-- Text follows --
On hierarchical CAD processing and simulation with Isogeometric Analysis
Decanato - Facoltà di scienze informatiche
Data d'inizio: 20 Aprile 2010
Data di fine: 21 Aprile 2010
The Faculty of Informatics is pleased to announce a seminar given by Maharavo Randrianarivony
DATE: Tuesday, April 20th 2010
PLACE: USI Università della Svizzera italiana, room SI-008, Informatics building (Via G. Buffi 13)
This talk is divided into two parts. In the first one, we show methods for processing CAD data so that they can be applied to hierarchical methods. Thinking of the standard IGES format, often trimmed surfaces appear. We present an algorithm to treat them to form a structure required for subsequent simulations. On the other hand, we describe the decomposition of solid models into curved tetrahedra. Practical results are reported to illustrate the approach. In particular, the decomposition techniques are applied to real CAD data which come from IGES files.
As for the second part, we treat locally adaptive Isogeometric Analysis which uses B-Spline and NURBS techniques. Our purpose is to improve existing techniques to enhance the efficiency. We use local B-Spline subdivisions and knot insertions for the goal of achieving better accuracy in simulations where we concentrate on two and three dimensions. Our main emphasis is to keep the curved geometry describing the physical CAD domain intact during the whole simulation process. In order to avoid unnecessary global refinements, grids are allowed to be non-conforming. The treatment of nonmatching grids is done with the help of the interior penalty methods. Only local refinements are required during the adaptivity. To achieve that, an a-posteriori error indicator is introduced in order to dynamically evaluate the errors. That is, we use spline error gauge with the help of the de Boor-Fix functional. On the other hand, we allow mesh coarsenings at regions where a sparse mesh density is sufficient to achieve a prescribed accuracy. To obtain an optimal mesh, some method is described to choose the types of refinement which are likely to reduce the error most. That is done by accurately determining the bases of the enrichment spaces using non-uniform B-splines enhanced with discrete B-splines. That is, the space of approximation is hierarchically decomposed into a coarse space and an enrichment space. Finally, we report on some practical results from our implementations. Some adaptive grid refinements in 2D and 3D from problems such as internal layers are reported.
Bachelor in Math from university of Antananarivo, Madagascar Master in Math and Computer Science from university of Chemnitz, Germany PhD. in Computer Science from university of Chemnitz, Germany
HOST: Prof. Rolf Krause
-- Text concluded --
Your tasks:
a. For each statement, say yes or no as to whether it agrees with the seminar announcement, and quote the words that decide it.
(i) The decomposition techniques are tried only on made-up data.
(ii) Grids may be non-conforming.
(iii) The seminar falls on a Tuesday.
b. Using the seminar announcement, give a short reply to each of these:
(i) In which room does the seminar take place?
(ii) With the help of which methods are nonmatching grids treated?
(iii) Who is the host?
-- Material supplied follows --
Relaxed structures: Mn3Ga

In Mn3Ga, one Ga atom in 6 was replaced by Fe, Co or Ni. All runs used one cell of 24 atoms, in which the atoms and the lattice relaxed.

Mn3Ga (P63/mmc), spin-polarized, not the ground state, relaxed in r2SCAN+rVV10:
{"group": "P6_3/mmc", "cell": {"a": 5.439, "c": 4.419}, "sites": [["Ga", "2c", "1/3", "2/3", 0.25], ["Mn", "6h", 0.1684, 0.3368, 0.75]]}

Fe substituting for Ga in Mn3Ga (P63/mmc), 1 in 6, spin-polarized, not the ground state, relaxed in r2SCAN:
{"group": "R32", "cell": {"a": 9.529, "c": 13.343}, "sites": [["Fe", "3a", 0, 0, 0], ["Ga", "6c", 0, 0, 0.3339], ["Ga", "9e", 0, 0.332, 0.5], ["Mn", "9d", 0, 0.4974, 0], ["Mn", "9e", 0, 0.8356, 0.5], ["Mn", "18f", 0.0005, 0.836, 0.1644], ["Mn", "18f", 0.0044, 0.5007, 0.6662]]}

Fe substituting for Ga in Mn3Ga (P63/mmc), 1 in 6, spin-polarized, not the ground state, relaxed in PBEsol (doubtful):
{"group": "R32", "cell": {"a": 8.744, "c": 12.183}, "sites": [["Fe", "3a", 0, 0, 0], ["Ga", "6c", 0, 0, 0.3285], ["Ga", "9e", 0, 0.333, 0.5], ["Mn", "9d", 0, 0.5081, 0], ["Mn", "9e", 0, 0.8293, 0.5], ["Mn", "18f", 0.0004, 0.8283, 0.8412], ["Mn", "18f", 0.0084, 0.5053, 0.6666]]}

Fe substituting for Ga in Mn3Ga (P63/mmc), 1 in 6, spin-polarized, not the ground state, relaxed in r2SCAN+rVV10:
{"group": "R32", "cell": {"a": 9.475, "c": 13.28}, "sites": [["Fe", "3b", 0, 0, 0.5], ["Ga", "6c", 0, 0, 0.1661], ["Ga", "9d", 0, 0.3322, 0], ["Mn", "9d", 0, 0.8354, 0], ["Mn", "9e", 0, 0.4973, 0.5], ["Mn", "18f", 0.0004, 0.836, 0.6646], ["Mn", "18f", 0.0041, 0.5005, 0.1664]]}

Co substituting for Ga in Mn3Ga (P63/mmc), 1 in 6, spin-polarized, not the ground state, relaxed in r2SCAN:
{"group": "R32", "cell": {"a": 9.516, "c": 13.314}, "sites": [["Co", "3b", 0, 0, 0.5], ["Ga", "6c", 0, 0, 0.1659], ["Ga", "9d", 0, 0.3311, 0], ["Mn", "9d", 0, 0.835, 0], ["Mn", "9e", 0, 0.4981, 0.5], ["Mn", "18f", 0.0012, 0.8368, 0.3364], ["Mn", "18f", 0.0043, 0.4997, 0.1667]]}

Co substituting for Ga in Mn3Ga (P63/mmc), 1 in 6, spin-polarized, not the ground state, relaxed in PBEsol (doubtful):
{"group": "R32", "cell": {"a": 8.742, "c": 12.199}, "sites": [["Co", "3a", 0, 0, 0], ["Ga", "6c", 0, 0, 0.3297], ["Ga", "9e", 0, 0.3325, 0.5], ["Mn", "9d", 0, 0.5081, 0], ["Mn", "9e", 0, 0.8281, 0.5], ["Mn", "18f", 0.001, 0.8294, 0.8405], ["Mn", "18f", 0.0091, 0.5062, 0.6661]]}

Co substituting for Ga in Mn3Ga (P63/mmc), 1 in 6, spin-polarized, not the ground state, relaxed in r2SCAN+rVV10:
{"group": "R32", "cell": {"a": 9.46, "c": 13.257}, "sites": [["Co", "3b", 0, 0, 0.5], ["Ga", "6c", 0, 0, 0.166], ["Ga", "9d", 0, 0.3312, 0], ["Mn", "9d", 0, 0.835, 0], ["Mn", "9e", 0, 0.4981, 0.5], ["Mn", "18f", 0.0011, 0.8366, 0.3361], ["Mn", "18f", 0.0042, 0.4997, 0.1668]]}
-- Material supplied concluded --
-- Material supplied follows --
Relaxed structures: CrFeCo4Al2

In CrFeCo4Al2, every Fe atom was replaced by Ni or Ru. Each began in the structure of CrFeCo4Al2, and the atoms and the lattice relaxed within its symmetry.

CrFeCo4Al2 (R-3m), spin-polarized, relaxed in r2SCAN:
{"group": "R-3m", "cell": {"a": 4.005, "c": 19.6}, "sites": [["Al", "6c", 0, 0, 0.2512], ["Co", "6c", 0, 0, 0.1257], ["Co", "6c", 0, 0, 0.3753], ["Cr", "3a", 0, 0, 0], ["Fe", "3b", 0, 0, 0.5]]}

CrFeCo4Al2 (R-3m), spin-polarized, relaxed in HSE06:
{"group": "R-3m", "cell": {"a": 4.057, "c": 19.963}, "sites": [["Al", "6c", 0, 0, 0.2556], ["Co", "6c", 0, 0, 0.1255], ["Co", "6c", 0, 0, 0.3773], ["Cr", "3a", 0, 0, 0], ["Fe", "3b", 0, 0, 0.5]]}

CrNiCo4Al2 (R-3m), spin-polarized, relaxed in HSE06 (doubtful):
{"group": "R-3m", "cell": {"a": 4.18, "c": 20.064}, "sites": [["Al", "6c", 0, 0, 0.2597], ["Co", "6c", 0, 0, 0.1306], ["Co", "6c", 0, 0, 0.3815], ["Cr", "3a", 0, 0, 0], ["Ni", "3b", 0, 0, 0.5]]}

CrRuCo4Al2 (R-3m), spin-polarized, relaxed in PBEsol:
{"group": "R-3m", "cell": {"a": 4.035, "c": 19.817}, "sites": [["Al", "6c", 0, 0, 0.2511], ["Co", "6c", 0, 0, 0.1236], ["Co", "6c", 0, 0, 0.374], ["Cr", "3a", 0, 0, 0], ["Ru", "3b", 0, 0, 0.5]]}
-- Material supplied concluded --
-- Material supplied follows --
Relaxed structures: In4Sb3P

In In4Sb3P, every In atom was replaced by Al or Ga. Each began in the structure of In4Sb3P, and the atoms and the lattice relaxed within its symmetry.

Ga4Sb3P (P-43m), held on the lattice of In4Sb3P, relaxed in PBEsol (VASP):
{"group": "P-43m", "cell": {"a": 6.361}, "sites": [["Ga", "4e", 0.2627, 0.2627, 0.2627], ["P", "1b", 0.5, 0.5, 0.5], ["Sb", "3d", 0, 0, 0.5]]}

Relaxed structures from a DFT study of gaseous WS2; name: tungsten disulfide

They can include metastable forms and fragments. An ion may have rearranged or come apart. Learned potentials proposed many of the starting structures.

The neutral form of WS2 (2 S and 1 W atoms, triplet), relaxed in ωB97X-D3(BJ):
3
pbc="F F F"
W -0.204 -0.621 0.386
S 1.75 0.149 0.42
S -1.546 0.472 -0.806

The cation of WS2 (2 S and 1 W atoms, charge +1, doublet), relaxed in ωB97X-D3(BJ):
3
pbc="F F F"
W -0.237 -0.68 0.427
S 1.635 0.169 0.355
-- Material supplied concluded --
Answer set:
a.
(i) No: "the decomposition techniques are applied to real CAD data which come from IGES files"
(ii) Yes: "grids are allowed to be non-conforming"
(iii) Yes: "Tuesday, April 20th 2010"

b.
(i) Room SI-008
(ii) The interior penalty methods
(iii) Prof. Rolf Krause